This kind of respect is hard won.  He delivered as a player, possessing two European Cup winner’s medals.  As manager of Leicester City, he reached three League Cup finals in four season, winning two.

His arrival in Glasgow in 2000 changed football here forever.  Despite winning the league in 1998 Celtic were perennial underdogs for 12 years, forever trying to catch up with their neighbours.  We have lost five leagues in the subsequence 18 years, but even during the darkest of those days, we remained a formidable opponent to all in Scotland.

Martin’s formula was straightforward.  He liked defenders who would win and clear the ball.  He liked wide players who were good at crossing the ball and he liked strikers who scored goals.  The recent sequence of hundreds of corner kicks Celtic failed to converted over nine months was unthinkable in Martin’s time.  Back then the panic was over how few goals we scored from open play.  Send the ball forward, get it into the box, everyone attack the ball.

It worked.  Then the (rightly) maligned Alex McLeish arrived at Ibrox, played three up front against Celtic’s three central defenders and won the first five trophies available to him.  Alex. McLeish.  Celtic responded by winning 25 consecutive league games in season 2003-04, the most dominating champions up until that point, but Larsson left and the stars of Thompson, Sutton and Hartson faded.  There was no sustainable strategy.

If Martin O’Neill was sitting beside me right now I would be in awe, but the writing has been on the wall for well over a decade regarding his football management prowess.  Martin had the magic potion in the late 90s and early 2000s.  He went toe-to-toe with Mourinho – the latter only edged their epic encounter with far better players, but his systems were ineffective against modern players and on modern pitches.

He reached the Euros with Ireland, despite the remarkable (cough) choice of Roy Keane as his assistant, and only a pummelling by Denmark stopped Ireland reaching this year’s World Cup, but the style of football was little changed from his days in Glasgow.

==========

▶ EXERCISE
Using the passage on Martin O'Neill, answer these short questions.
(a) How many League Cup finals did he reach as manager of Leicester City, and how many of them did he win?
(b) How many consecutive league games did Celtic win in season 2003-04?
(c) Who was his assistant with Ireland?

▶ COLLECTED MATERIAL
==========

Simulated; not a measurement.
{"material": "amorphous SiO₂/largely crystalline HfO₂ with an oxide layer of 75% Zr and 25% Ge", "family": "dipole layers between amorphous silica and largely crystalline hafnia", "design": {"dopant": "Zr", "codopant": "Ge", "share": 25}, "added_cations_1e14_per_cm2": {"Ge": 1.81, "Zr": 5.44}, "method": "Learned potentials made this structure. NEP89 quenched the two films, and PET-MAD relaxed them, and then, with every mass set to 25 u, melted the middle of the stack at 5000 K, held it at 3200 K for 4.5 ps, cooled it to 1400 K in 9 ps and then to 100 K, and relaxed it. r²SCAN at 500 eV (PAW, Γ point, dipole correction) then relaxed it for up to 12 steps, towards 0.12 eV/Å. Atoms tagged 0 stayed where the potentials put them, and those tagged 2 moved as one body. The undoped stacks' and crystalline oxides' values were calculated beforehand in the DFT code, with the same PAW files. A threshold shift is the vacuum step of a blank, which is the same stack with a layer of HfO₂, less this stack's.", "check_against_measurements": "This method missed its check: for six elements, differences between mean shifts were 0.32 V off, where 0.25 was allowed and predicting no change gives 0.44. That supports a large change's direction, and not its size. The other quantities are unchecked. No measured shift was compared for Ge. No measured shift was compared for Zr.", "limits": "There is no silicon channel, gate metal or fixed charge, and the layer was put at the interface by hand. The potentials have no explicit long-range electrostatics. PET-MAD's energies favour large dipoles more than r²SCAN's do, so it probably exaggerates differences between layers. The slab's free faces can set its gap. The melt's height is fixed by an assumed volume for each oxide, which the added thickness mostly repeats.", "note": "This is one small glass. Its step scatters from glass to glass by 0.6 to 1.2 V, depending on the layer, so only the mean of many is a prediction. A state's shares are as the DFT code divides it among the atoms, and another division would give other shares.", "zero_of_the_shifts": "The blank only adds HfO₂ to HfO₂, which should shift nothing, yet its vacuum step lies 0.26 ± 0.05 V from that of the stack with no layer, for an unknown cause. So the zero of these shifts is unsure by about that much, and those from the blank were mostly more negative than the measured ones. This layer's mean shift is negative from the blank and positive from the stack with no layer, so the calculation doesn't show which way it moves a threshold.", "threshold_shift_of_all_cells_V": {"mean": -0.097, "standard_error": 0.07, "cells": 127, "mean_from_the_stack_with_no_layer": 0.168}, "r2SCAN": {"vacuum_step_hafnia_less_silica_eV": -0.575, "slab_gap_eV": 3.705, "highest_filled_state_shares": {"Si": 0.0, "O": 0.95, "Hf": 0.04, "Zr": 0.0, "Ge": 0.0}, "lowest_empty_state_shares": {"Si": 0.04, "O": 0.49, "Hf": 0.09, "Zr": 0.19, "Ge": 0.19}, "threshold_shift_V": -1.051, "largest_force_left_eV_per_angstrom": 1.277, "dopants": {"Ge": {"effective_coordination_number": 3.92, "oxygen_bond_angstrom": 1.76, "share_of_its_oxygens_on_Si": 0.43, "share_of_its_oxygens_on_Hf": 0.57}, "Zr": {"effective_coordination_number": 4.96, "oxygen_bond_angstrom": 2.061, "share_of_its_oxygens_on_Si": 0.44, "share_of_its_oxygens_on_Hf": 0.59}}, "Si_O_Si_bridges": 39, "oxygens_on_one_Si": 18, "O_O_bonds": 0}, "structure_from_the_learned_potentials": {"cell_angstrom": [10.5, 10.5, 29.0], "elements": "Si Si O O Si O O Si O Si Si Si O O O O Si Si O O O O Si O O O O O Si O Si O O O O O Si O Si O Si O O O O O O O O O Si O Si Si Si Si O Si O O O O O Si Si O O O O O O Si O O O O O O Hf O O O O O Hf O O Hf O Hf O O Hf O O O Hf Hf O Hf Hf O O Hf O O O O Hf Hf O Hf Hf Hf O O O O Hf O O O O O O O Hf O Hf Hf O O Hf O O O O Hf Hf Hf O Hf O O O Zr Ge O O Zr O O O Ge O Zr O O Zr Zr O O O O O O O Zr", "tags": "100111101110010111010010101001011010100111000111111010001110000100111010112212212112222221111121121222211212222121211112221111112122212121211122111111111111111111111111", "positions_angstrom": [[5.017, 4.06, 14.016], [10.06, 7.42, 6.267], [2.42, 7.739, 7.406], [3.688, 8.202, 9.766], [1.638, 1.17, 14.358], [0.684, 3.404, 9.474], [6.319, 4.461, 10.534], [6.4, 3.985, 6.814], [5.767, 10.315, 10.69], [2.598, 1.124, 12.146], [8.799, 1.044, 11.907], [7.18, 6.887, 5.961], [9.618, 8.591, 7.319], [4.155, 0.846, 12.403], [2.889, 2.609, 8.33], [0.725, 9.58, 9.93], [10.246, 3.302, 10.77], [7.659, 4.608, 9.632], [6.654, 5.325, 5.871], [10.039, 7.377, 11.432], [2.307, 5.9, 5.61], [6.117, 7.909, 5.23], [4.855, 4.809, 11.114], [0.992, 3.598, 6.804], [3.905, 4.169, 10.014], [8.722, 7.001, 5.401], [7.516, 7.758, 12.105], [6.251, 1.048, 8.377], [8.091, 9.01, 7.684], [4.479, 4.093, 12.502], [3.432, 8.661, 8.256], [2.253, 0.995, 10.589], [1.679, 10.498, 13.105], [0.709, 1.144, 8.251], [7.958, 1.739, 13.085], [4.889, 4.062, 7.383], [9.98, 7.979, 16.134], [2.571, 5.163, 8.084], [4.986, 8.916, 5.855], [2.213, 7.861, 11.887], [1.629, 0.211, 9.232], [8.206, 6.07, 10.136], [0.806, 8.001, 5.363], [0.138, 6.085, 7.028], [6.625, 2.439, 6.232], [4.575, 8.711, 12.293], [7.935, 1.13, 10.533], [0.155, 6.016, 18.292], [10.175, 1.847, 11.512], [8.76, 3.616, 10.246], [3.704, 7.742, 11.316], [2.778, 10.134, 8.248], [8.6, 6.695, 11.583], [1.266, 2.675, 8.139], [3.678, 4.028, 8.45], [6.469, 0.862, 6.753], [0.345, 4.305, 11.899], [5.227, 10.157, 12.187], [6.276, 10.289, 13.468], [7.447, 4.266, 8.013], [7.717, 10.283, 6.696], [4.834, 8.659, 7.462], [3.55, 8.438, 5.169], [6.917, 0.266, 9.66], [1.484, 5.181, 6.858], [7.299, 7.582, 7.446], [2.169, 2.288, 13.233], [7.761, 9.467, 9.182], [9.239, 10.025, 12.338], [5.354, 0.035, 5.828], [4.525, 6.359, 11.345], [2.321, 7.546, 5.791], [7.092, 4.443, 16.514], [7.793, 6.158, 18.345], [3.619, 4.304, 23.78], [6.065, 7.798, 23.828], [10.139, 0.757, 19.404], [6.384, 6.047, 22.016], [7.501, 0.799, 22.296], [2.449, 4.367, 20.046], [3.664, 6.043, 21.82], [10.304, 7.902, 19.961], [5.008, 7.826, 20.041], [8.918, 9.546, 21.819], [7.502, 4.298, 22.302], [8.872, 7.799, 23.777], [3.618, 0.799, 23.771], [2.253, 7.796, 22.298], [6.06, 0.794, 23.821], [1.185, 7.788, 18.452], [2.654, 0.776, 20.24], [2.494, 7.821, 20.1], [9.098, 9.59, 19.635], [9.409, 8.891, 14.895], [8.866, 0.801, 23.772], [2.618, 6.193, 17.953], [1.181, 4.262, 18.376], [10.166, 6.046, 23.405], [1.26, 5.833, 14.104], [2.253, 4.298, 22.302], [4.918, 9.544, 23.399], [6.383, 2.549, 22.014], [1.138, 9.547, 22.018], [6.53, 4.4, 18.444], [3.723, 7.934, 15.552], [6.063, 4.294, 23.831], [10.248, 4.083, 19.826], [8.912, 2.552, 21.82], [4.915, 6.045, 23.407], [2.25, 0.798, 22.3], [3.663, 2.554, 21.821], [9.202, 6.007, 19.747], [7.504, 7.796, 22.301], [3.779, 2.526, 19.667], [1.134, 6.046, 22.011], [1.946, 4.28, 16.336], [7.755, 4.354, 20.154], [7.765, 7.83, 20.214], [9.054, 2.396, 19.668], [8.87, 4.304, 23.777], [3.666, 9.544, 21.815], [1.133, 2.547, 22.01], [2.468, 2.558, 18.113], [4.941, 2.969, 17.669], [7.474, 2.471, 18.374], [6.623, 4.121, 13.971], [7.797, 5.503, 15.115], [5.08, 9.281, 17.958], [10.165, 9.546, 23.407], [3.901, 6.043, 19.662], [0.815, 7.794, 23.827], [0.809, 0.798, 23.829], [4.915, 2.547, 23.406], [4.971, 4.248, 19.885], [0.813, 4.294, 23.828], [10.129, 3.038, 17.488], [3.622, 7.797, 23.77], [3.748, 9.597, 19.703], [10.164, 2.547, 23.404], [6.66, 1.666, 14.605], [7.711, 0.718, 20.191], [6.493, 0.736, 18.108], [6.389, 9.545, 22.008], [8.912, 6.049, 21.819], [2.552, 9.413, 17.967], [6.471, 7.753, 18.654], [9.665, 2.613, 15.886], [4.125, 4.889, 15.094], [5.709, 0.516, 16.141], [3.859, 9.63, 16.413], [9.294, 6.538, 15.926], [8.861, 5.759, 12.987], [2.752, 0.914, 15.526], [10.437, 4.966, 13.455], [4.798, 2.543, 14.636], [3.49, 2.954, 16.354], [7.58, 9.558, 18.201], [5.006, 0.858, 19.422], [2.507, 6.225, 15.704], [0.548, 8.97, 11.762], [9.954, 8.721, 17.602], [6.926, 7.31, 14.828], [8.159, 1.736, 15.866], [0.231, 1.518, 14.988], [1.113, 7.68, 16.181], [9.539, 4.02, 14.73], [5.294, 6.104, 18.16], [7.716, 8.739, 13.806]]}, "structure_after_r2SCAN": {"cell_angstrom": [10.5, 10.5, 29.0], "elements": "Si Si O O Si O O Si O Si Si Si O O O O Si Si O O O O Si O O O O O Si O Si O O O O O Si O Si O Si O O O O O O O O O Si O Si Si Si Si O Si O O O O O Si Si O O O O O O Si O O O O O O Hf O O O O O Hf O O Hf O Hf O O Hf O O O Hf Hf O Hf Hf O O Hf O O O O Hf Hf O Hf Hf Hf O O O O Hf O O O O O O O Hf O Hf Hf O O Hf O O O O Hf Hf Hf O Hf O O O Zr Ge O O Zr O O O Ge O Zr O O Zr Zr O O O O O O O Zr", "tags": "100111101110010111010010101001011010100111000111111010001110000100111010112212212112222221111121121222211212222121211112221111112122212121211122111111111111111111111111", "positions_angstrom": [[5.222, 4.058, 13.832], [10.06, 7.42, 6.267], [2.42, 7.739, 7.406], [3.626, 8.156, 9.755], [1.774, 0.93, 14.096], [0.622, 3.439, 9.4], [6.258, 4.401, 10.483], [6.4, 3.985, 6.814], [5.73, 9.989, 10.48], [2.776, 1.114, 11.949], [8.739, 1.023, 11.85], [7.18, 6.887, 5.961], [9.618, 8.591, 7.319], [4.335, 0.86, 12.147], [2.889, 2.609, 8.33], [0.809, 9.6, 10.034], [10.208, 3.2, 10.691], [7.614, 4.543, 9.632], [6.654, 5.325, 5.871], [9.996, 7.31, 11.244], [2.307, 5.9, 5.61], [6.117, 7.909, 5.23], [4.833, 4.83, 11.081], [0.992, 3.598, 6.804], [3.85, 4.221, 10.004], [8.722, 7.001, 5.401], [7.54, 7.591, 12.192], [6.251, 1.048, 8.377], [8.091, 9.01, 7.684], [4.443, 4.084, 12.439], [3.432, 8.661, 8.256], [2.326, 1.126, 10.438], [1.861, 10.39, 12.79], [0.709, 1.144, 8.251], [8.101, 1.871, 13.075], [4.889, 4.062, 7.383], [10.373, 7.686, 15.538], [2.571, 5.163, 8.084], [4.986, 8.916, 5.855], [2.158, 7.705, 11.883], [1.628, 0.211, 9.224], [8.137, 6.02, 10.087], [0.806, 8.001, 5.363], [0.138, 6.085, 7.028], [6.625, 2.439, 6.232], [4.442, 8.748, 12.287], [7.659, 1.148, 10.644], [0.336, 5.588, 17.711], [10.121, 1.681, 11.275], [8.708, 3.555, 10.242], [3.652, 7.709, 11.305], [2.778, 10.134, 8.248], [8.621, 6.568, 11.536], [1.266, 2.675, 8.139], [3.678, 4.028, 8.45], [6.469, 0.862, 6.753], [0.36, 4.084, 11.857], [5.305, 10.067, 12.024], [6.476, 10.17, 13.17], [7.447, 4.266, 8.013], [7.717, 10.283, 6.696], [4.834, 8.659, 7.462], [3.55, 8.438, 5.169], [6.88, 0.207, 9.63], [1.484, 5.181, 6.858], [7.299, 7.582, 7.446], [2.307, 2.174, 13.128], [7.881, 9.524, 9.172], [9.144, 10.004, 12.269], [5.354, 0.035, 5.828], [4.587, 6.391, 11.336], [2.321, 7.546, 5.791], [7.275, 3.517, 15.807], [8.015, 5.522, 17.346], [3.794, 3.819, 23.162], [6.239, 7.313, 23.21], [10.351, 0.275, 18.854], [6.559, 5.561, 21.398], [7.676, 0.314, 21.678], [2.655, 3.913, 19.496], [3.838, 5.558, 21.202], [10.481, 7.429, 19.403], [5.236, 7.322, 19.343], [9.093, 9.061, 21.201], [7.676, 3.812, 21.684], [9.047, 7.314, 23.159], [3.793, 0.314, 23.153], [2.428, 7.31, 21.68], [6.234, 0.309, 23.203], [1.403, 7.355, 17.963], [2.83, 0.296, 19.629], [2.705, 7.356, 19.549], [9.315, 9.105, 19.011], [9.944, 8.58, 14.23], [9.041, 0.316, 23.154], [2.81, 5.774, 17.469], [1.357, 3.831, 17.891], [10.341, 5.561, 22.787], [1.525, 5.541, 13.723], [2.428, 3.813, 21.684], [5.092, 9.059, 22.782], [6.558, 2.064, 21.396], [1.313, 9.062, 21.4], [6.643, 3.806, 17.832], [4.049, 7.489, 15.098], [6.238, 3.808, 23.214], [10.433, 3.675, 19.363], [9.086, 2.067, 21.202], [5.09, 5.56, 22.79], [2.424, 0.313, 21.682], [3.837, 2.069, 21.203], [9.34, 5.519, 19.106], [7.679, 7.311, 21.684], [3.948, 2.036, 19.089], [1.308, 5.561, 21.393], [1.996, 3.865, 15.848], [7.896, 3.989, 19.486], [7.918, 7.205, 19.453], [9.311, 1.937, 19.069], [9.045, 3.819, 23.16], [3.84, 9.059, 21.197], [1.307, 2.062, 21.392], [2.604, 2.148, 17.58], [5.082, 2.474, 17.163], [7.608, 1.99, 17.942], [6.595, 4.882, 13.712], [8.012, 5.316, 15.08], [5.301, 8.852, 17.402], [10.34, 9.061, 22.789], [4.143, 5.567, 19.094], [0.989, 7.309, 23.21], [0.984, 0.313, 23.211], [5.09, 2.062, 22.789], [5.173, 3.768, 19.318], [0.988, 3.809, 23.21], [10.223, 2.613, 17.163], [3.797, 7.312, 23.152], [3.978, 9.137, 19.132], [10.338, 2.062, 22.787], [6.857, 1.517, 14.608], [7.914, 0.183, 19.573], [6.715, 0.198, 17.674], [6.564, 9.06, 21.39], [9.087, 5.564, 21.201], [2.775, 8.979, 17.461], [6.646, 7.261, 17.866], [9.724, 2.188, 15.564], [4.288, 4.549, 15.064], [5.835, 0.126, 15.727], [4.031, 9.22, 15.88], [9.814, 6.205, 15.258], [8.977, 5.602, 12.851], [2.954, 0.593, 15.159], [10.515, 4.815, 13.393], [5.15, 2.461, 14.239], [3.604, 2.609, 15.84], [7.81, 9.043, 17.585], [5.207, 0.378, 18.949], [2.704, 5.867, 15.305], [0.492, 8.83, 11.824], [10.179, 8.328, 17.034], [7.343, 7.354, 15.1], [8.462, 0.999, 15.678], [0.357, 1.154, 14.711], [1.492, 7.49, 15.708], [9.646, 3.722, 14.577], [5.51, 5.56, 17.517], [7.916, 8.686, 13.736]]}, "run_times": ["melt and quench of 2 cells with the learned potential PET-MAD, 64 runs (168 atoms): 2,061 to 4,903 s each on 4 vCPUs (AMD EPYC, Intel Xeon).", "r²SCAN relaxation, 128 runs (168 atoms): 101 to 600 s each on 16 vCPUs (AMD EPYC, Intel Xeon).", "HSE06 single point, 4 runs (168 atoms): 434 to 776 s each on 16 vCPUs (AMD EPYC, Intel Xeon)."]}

==========

▶ ANSWER TO THIS EXERCISE
(a) He reached three League Cup finals and won two.
(b) 25
(c) Roy Keane